The round also included e-commerce group Alibaba, internet company Tencent, Singaporean state-backed fund Temasek, investment firm Coatue Management and Capital International Private Equity Funds, a subsidiary of investment firm Capital Group. Didi Kuaidi raised the cash at a $15bn valuation.
Didi Kuaidi comprises China’s two largest ride sharing services, Didi Dache and Kuaidi Dache, which merged earlier this year. Their businesses still operate separately under a holding company called Xiaoju Kuaizhi and jointly span more than 360 Chinese cities.
The round follows the $742m secured from social network Sina Weibo, Coatue and Farallon Capital Management earlier this year, as well as the $1.5bn raised from backers including Alibaba, Tencent, Temasek, telecommunications firm SoftBank, DST Global, GGV Capital, Citic Capital Holdings, Tiger Fund, Matrix Partners and New Horizon Capital pre-merger.
Didi Kuaidi plans to further increase the size of the round, already the second largest raised by a private company, company president Jean Liu told Bloomberg.
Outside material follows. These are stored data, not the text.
Simulation summary

MACE-MPA-0 (machine-learned potential) predicts that La3YO4Cl4 (I4mm) has a lowest optical phonon at the zone centre (negative if imaginary) of 48.83 cm⁻¹.

PBEsol gives In2GaSb3 (Imm2, #44) (+3.6% axial strain in the [100] direction) a uniaxial stress, positive in tension of 1.987 GPa.

r²SCAN+rVV10 gives ZrIn3 (Pm-3m, #221) a bulk modulus of 85 GPa.

WC gives Hg2SnSe2Te (P3m1, #156) (at a pressure of 1.5 GPa) a volume of 25.2 Å³ per atom.

PBEsol gives TiTaC (Imma) (+1.5% biaxial strain in the (001) plane) a longest distance from Ti to its first shell of neighbours of 2.137 Å and a strain normal to the (001) plane of -2.858 %.

PET-MAD-S 1.6 (machine-learned potential) gives InGaAl2P4 (Amm2, #38) a volume of 21.7 Å³ per atom.

PBEsol predicts that Ni2AuAg (P2/m, #10) has a density of states within about 0.2 eV of the Fermi level of 1.104 states/eV per atom, a mean Fermi velocity of 2.757 10⁵ m/s, a spin polarisation near the Fermi level of -63.43 % and a largest spin moment on one atom of 0.446 μB.

rev-vdW-DF2 gives HfPd4Te5Se5 (P3m1, #156) a density of states within about 0.4 eV of the Fermi level of 0.438 states/eV per atom.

The largest was the $2.8bn raised by Didi Kuaidi’s US-based competitor, Uber, in February this year.
“There are a lot of very valuable investors who still want to come in, and we like their brands and value-add,” Liu said. “We will be very focused in the China market, we will spend heavily on R&D, on big data, and also on how to enlarge our market.”
More specifically, the funding will be used to enhance Didi Kuaidi’s shuttle bus, chauffeur and carpooling services as it seeks to fend off Uber, which has pledged to spend $1bn to expand in China.
The round could eventually reach $2.5bn, a person familiar with the situation told the Wall Street Journal.